Many people rightly believe that an education is one of the crucial keys to helping people escape poverty and build a sustainable income. Despite this notion, the city of Detroit has a rather dismal statistic haunting it. Nearly 25 percent of Detroit residents age 25 and older don’t have a high school diploma. That’s a problem, especially if the city wants to put its own citizens to work.
Ron Stefanski, Executive Director at Cengage Learning, has set out to solve that problem by creating Detroit Collective Impact, a program designed to reengage Detroiters with their education.
“We’ve developed an online, career focused, high school diploma school. It’s been nationally accredited, and we offer this program to, and it’s targeted specifically, at those who have dropped out of school. Our average aged student is around 27,” said Stefanski.
Detroit Collective Impact – Pathway to Education and Work program launched last year in partnership with McDonald’s, Michigan Virtual University, Matrix Human Services, and Kinexus. It started with 20 students and recently graduated its first student. The goal is to graduate 1,350 older youth and adults. The program typically takes 12-18 months.
Detroit Collective Impact gives Detroiters who never finished high school the opportunity to earn a career credential and accredited high school diploma via the Career Online High School. Stefanski and his colleagues have partnered with local businesses and social-service organizations to provide tuition assistance, onsite support services, and flexible learning options to broaden access to education in Detroit.
“The way it works, is we are broker partnerships with non-profits, corporations, public libraries, workforce boards, to create partnerships that provide scholarships for students, so then it’s at no cost to them to participate in the program,” said Stefanski. “We’ve done this nationally. A year ago, we launched a commitment to CGI America, The Clinton Global Initiative, to offer the program in Detroit, where I happen to live. I’m a resident of Detroit. It made a lot of sense to bring this to a city-wide focus.”
All of the students who are part of the Detroit Collective Impact have dropped out of high school at least once. Many of them are disenchanted with the traditional school system, which is what makes Detroit Collective Impact so fitting for them.

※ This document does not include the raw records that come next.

formula & space group & case & functional & remark & result & lab value \\
\hline
hexagonal V$_{3}$Fe$_{3}$Sn$_{2}$ & P-6m2, hexagonal & +1.5% uniaxial deformation along [0001] & PBE & - & density of states N(E) averaged over approximately E$_{F}$ ± 0.2 eV 0.838 states/eV per atom; spin polarisation of the electronic states near the Fermi level 8.75 %; max. atomic spin moment m$_{s}$ 2.084 μ_B; E$_{strained}$ − E$_{unstrained}$ 1.561 meV per atom; uniaxial normal stress (compression negative) 2.493 GPa & - \\
monoclinic InGa$_{2}$AlSb$_{4}$ & Pm, monoclinic & - & LDA & - & V/N 29 Å^3/atom & - \\
monoclinic Pb$_{6}$S$_{5}$Se & C2/m, monoclinic & ε$_{biax}$ = -1.5% in the (100) plane & PBEsol & - & theoretical energy band gap 0.0 eV & - \\
tetragonal LiLaMo$_{2}$O$_{8}$ & I-4, tetragonal & - & PBEsol & doubtful & hole effective mass m$_{h}$* harmonically averaged over directions 2.140 mₑ & - \\
Hf₂SrBaO₆ & P4/mmm & ε_[001] = -0.5%, uniaxial & SCAN & - & CBM effective mass 0.48 mₑ & - \\
ZrTiSeS3O2 & - & sheet, +1% biaxial strain in its plane & LDA & doubtful & electron affinity (EA) 4.8 eV & - \\
hexagonal MoSn$_{2}$ & P6$_{2}$22, hexagonal & - & PBE & - & V/N 20 Å^3/atom & - \\
tetragonal FePt$_{3}$ & P4/mmm, tetragonal & ε$_{biax}$ = +1.5% in the (001) plane & PBEsol & - & density of states N(E) averaged over approximately E$_{F}$ ± 0.4 eV 0.947 states/eV per atom; max. atomic spin moment m$_{s}$ 3.245 μ_B; E$_{strained}$ − E$_{unstrained}$ 5.703 meV per atom; average of the two in-plane principal stresses (tension taken as positive) 4.095 GPa & unstrained FePt3 (phase not stated): ordered moment 3.3 μB (for Fe) \\
rhombohedral B$_{5}$P$_{3}$As$_{2}$ & R3m, rhombohedral & ε$_{biax}$ = +2% in the (0001) plane & SCAN & - & V/N 13 Å^3/atom & - \\
cubic GaSe & F-43m, cubic & - & PBE+D3(BJ) & - & V/N 28 Å^3/atom & GaSe (P63/mmc): volume 24.24 Å³/atom (diffraction) \\
FePtNi6 & Fm-3m & - & WC & doubtful: it includes the strain energy of another functional's geometry & formation energy from the elements -0.1 eV atom⁻¹ & - \\
LiF2 & - & sheet, on the lattice of AgF2 & PBE & doubtful & average nearest-neighbor distance 1.813 angstrom; average distance from the Li site to its 4 nearest neighbors 1.813 angstrom & - \\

The school’s curriculum is “built around the factors that contributed to people’s drop-out. There are three factors that contribute. One, is the absence of applicabilities, students who are in high school decide the material is irrelevant for them, and so they become disinterested and drop out. The second reason why they drop out is because they don’t have support. They don’t have a mentor, a parent, a caregiver, a teacher, or a counselor that’s looking out for them when it gets tough. We don’t have someone pushing them through. The third reason why people drop out is they’ve been told they’re a failure. They fail a class, told they’ve failed it, they can’t do it.”
And what about the dropouts that Detroit Collective Impact works with? Are they the stereotypical dropout that most of us picture? Not at all.

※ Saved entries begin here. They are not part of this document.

Simulation summary

| Compound | Symmetry | Theory | Remark | Top optical phonon [cm-1] |
|---|---|---|---|---|
| tetragonal Bi₂InAu₂Ag | No. 115 | WC | without LO-TO splitting | 137 |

Simulation summary

Formula & Space group & Method & Remark & Formation energy [eV/atom] & experimental value \\
\hline
NaAuF2 & P63/mmc & r2SCAN+rVV10 & - & -1.70 & - \\
Mg$_{2}$BN$_{2}$Cl & #15 & DFT (r2SCAN) & - & -1.38 & - \\
ordered Al$_{0.5}$Ga$_{0.5}$P$_{0.5}$Sb$_{0.5}$ & #9 & hybrid DFT (HSE06) & - & -0.41 & - \\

“When you meet these folks, it really smashes the myth we have about high school dropouts. We have this myth in America and in Detroit certainly, that people who are dropouts are involved in drugs or are pregnant teens. There are a lot of people who are not part of the high school system because it doesn’t work for them. The one size fits all educational model we have in our school system doesn’t work for a lot of kids.”
Stefanski understands more than most that education is the key to helping Detroit’s recovery. He grew up on Tappan Street on the East side of Detroit. His family moved to the suburbs in the 70s, but his grandmother, Vicki, refused to leave her home on Eastern. In 1991, Vicki Stefanski was found murdered in her home.

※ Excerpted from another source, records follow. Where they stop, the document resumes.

Simulation summary

the gas-phase reaction [GaMe2(OAc)]2 → 2 GaMe2(OAc) | a collision-limit estimate on r²SCAN-D4//PBE0-D3(BJ) (remark: not checked against measurements) | log10 of an upper bound on the high-pressure rate constant in s⁻¹ at 200 °C: 11.1 | log10 of an upper bound on the high-pressure rate constant in s⁻¹ at 300 °C: 12.5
Simulation summary

copper substituted for nickel at the (011) twin boundary in MnP-structured NiSi, most compressed Ni substitutional site, solute coverage 1/0.66 nm⁻² by r2SCAN (remark: not checked against measurements) -> bulk-to-segregation-site energy difference for the solute, substitutional in bulk NiSi as reference (negative = exothermic segregation) 0.00 eV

Simulation summary

Crystal  Case  Method  Remark  Result
non-crystalline Al₂O₃ with 7.2 surface OH groups per square nanometer  reaction [C6H6N]* + WCl5 → Cl* + [C6H6N]WCl4 at a full inhibitor layer of aniline (bound by aniline + OH* → C6H6N* + H2O; 4.5 per nm²), surface cell area 1.11 nm²  r²SCAN+rVV10  one patch of a glass that a learned potential made; the slab has a lower form  Bader charge of the reacting Al atom at the transition state 2.58 e; Bader charge of the reacting N atom at the transition state -1.28 e; Bader charge of the reacting W atom at the transition state 2.07 e; Bader charge of the reacting Cl atom at the transition state -0.77 e
H-precovered AlN(0001)  reaction GaCl3(g) + H* → GaCl2* + HCl(g) (exchange with a surface group; the molecule's Cl atom bonds to the surface group's H atom, and the rest of the molecule stays on the surface) at a surface Al atom, 75% H coverage of the top-layer atoms, lateral cell area 1.00 nm²  r²SCAN+rVV10  -  Bader charge of the reacting Al atom at the transition state 2.38 e; Bader charge of the reacting H atom at the transition state -0.31 e; Bader charge of the reacting Ga atom at the transition state 1.23 e; Bader charge of the reacting Cl atom at the transition state -0.48 e
hydroxylated (101) surface of α-cristobalite SiO₂, 4.9 OH nm⁻², all single silanols  reaction O-AlMe(OiPr)* + H → O-Al(OiPr)* + CH4 (ligand's removal by a hydrogen atom; following O-H* + AlMe2(OiPr) → O-AlMe(OiPr)* + CH4; the grafted Al is bonded to one O and one OH of the surface), 1.63 nm² supercell  r²SCAN+rVV10  -  Bader charge of the reacting Al atom at the transition state 2.37 e; Bader charge of the reacting C atom at the transition state -0.59 e; Bader charge of the reacting H atom at the transition state -0.14 e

The killer was her newspaper delivery boy, a 14-year-old middle school dropout. Heartbroken, Stefanski decided he would one day use this tragedy for the city’s good.
Stefanski touched on this tragedy, “In my own personal history, my Grandmother was murdered in the city 25 years ago by someone who had dropped out of school. I saw, first hand, the profound impact that someone not being in an educational environment had on their own personal behaviors, their own sense of opportunity, their own ability to make their way in the world. This is a city-wide problem that we can solve by providing greater access to education.”
He strongly believes that Detroi’ts comeback will be strengthened and sustained by its residents’ education.
“We have 80,000 adults in our city that don’t have a high school diploma. I really believe if they had a high school diploma, we would see improved, up-scaling of their skills and experiences, so that they could get better jobs. I think if we really want to see the city continue on it’s turn-around, we need to provide more access to more educational opportunities.”
Stefanski has a message for young people who are thinking about dropping out of high school. “Find someone to talk to that can help you understand the importance of sticking with it. I would start with a guidance counselor, I would start with a family member, I would start with a school administrator. From there, I’d talk to one of our staff members who say, ‘You know what? There are ways that you can and will be successful at this. This will be essential to your own development and your own ability to navigate in the world, and what you’re coming into.”